Construct a Gaussian surface of radius g. Use Gauss' Law to say that the total electric flux through the surface of the sphere is equal to the total enclosed charge divided by ε₀. You already know that there is charge y inside the cavity. You can then use the charge density to find the additional charge on the conductor. Add y to that and you have the total enclosed charge.

 

[jackxxny]

what about the electric field...i am so lost...

 

[kuruman]

what about the electric field...i am so lost...
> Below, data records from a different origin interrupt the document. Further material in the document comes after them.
Properties predicted by machine learning for known or invented materials (not first-principles results):

[ML-r2SCAN and r2SCAN+rVV10] VAgK2S4 (Fddd, orthorhombic): electronic dielectric constant = 4.55
[ML-HSE06 hybrid DFT] CsTb2Ag3Te5 (Cmcm): electronic dielectric constant = 7.97
[ML-r2SCANh] RbPb6C2Ge4F21 (C2/m, monoclinic): electronic dielectric constant = 2.94
[ML-HSE06 hybrid DFT] K2Rb4Ge2Pd4O15 (P-1, triclinic): electronic dielectric constant = 3.48
[ML-r2SCAN and r2SCAN+rVV10] H16C6SeN4O (P-62c, hexagonal): electronic dielectric constant = 2.67
[ML-r2SCAN meta-GGA] SiSnGe4O12 (R-3m, rhombohedral): high-frequency dielectric constant ε_∞ (r2SCAN) = 3.85
[ML-HSE06 hybrid DFT] zircon-type yttrium vanadate: electronic dielectric constant = 3.76
[ML-HSE06, on the structure from r2SCAN] CsAsN2O7 (C2, monoclinic): high-frequency dielectric constant (HSE06) = 2.38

WHat about it? What does Gauss' Law? How do you use it when you have a spherical distribution?

 

[jackxxny]

gauss law for a sphere is


E= pR³/(3e_or²)


that's all i have to do?

 

[kuruman]

gauss law for a sphere is


E= pR³/(3e_or²)


that's all i have to do?

That is not Gauss' Law for a sphere. That is the electric field outside a uniformly charged sphere of volume charge density ρ.
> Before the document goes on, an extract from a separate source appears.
## NH$_4$PbBr$_3$ [Pnma], (1 2 1) surface plane, from the bulk band edges
ML-HSE results
ionization potential: 6.7 eV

Gauss' Law for a uniform spherical distribution says that the field outside the distribution is given by

E (4πr²)=q_enclosed/ε₀

where q_enclosed is the charge enclosed by a Gaussian surface of radius r. E in this case is the electric field at radius r. Reread my second posting and do what I suggested to finish this problem.

 

[jackxxny]

i think i kinda got it


ε0*E (4πr2)=qenclosed


i can then substitute

qenclose= integral rho d tau

then take the derivative on both sides

right?

 

[kuruman]

What does taking the derivative do for you? You need to find the electric field. Find how much charge is enclosed, then solve for the electric field.

 

[jackxxny]

E =integral rho d tau/((4πr2)*ε0)


sorry i simplify for E

how do i do the integral of rho d tau?

 

[kuruman]

You can find the enclosed charge without doing the integral. Just read the statement of the problem very carefully.

 

[jackxxny]

the problem gave a number for charge density


so should i pull the number in front of the integral and do


$$\int between 0 and x of 4 \ pi r^2 da$$


??

 

[kuruman]

If I can read your mathematical expression correctly, yes integrate the charge density over the area. This is a surface integral, not a volume integral.